The Commission found that the merger raised a material competition overlap in the market for the manufacturing and supply of flavoured alcoholic beverages (FABs). The FABs market is a highly concentrated market in South Africa with Distell being the outright dominant player and the proposed merger will likely create further concentration in this market. The merger substantially alters the structure of the FABs market as it is essentially a combination of the second (SAB) and third (Diageo) largest players in the FABs market.
 
Given the relatively high post-merger market share of the merged entity, the Commission considered various factors in its unilateral effects assessment such as the structure of the market, closeness of competition, potential price increase, potential dampening of competition and barriers to entry.
 
In relation to closeness of competition, there is mixed evidence to the question of closeness of competition between the Smirnoff RTDs and the SAB FABs.

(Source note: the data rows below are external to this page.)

Predictions of a model fitted to DFT for known or invented materials (not first-principles results).

When O vacancy diffusion in Bi2Pt2O7 (space group #164) (path: the easiest) is calculated with ML-r2SCAN on a learned potential's paths, the migration barrier is 1.37 eV.
We ran ML-DFT (r2SCAN) on V2Mn (space group #164) and found that its plasma frequency is 4.37 eV.
When Ba3Fe2Co2Bi2O15 (space group #1) is calculated with ML-r2SCAN+U, the predicted band gap is 0.64 eV.
We ran ML-HSE06+SOC on the Al0.875Ga0.125As0.1875P0.8125/AlAsP (P content 43.75%) heterojunction, coherently strained to (001)-oriented AlP (remark: this method failed a lab check) and found that its hole barrier from the first layer into the second is -0.21 eV.
We ran ML-DFT (r2SCAN) on amorphous SiO2/HfO2 with an oxide layer of 75% Th and 25% Ga (remark: a learned potential made the glass; this method failed a lab check; the HfO2 is largely crystalline) and found that its threshold shift is -0.291 V.
We ran ML-r2SCAN+U on Cu2Cd(BO3)2 (space group #121) and found that its predicted band gap is 1.97 eV.
We ran ML-DFT (r2SCAN) on Ti5Al7GaIr4 (107) (space group #139) and found that its work function is 4.44 eV.
When ZnNiCr4O8 (space group #167) is calculated with ML-r2SCAN+U, the hole mass is 6.8 m_e.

Values estimated by a neural network for materials that may not exist (not calculations).

Cr4AlSi3 (chromium aluminum silicide) in Cmcm, #63 / ML-r2SCAN meta-GGA / E_form: -0.13 eV per atom
ordered Zr0.5Ti1.5TeO5 in Cmcm, #63 / ML-r2SCANh / E_form: -2.62 eV per atom
C13H14F3NO3 in P21, #4 / ML-r2SCAN+rVV10 / E_form: -0.42 eV per atom
V3Zn15Ni4S2 (vanadium zinc nickel sulfide) in Fd-3m, #227 / ML-rev-vdW-DF2 / E_form: -0.23 eV per atom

# A fitted model's guesses for real and hypothetical materials (not first-principles results)

Q: What does ML-DFT (PBEsol) give for NiCu3Al4 (P-42m)?
A: The shear modulus is 66 GPa.

Q: What does ML-DFT (r2SCAN) give for Ir2Cu3 (I4/mmm, no. 139)?
A: The bulk modulus is 227 GPa.

Q: What does ML-r2SCAN+rVV10 give for a BiLiFr2Br6(111) slab (Fm-3m, no. 225)?
A: The ionization energy is 5.99 eV.

Task: estimate the ML-r2SCAN+rVV10 result for a dilute Pt solute in Sb (R-3m).
Answer: heat of solution from its element 0.11 eV

Q: What does ML-r2SCAN+rVV10 with HSE06 band edges give for hexagonal MoS2 (0001) on a LiAlGe (110) substrate?
A: The valence offset (film less substrate) is -0.99 eV.

Q: What does ML-DFT (r2SCAN) give for NiSi on CdTe(110)?
A: The interface energy is 1.34 J/m².

Task: estimate the ML-r2SCAN+rVV10 with HSE06 band edges result for Ba3P2O8 (0001) on a Si (100) substrate.
Answer: valence offset (film less substrate) -1.65 eV

Task: estimate the ML-RPBE result for the (001) surface of InAsGe (P43212).
Answer: adsorption energy of C by RPBE 4.15 eV

Task: estimate the ML-DFT (r2SCAN) result for In3Au2LiYCa2 (Amm2, no. 38).
Answer: plasma frequency 3.96 eV

Q: What does ML-r2SCAN+U give for CrMgSi2O6 (C2/c, no. 15)?
A: The predicted band gap is 1.87 eV.

Task: estimate the ML-RPBE result for a vanadium(IV) selenide(100) slab (Pnnm, no. 58).
Answer: adsorption energy of O by RPBE 0.60 eV

Task: estimate the ML-DFT (r2SCAN) result for InAu6Zr (Pmm2, no. 25).
Answer: formation energy -0.34 eV/atom

Task: estimate the ML-DFT (r2SCAN) result for YGeO3F (C2/m) (remark: without LO-TO splitting).
Answer: highest zone-center phonon frequency 823 cm-1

From a pricing perspective, the Smirnoff RTDs appear, generally, to be priced significantly higher than the SAB FABs brands. On the other hand, the taste profile of the Smirnoff RTDs and SAB’s Brutal Fruit brand appear to be on the same spectrum. The Commission therefore proceeded on the basis that there is some degree of competition between the merging parties’ brands that will likely be lost as a result of the proposed merger.
 
However, the Commission found, on the whole, that the proposed transaction is unlikely to distort competition and have any notable effect on the prices of Diageo and SAB’s FABs post-merger as the parties will still be constrained by other brands. The Commission found that the FABs market has high barriers to entry.  The transaction is unlikely to substantially negatively affect the businesses of Diageo’s input suppliers because the Smirnoff RTD products account for approximately 10% of the market for the manufacture and supply of FABs.
 
The Commission also found that the merger may provide new opportunities for SAB to engage in exclusionary tying and bundling strategies since rivals would be unlikely to be a position to effectively imitate such a strategy given SAB’s dominance in the beer market and the relatively high market share that will accrue to it post-merger.
 
Nevertheless, there are tangible and significant efficiencies associated with the merger that will likely benefit consumers (including the increase in volume of the Smirnoff RTD products and the implementation of a returnable bottle policy) that influence against these concerns. Such increase in volume will benefit the consumers as the Smirnoff RTDs will be widely available and this will present better consumer choices.
 
The proposed returnable bottle policy for larger sized Smirnoff RTDs packs is likely to reduce the production costs of the Smirnoff RTDs, should SAB implement it akin to its own policy. Thus, the proposed transaction will ensure that the Smirnoff RTDs impose a better competitive constraint on the dominant Distell FABs brands and as such it is likely to increase competition in the FABs market.
 
To address any potential bundling and tying, the Commission imposed a condition requiring SAB to make a commitment that it will not engage in any bundling or tying strategies of its FABs and beer products in future. The merging parties are also required to make a commitment to ensure that there is no flow of competitively sensitive information as a result of the merger.
 
Further, the merging parties are required to make a commitment that competing third party FABs will obtain access to the 11 000 Diageo fridges acquired by the SAB in line with the conditions imposed in the AB InBev/SABMiller merger. The merging parties are also required to make firm commitments on the localisation and production of the Guinness beer brand in South Africa, including providing the expected timelines of the localisation of the Guinness brand in South Africa.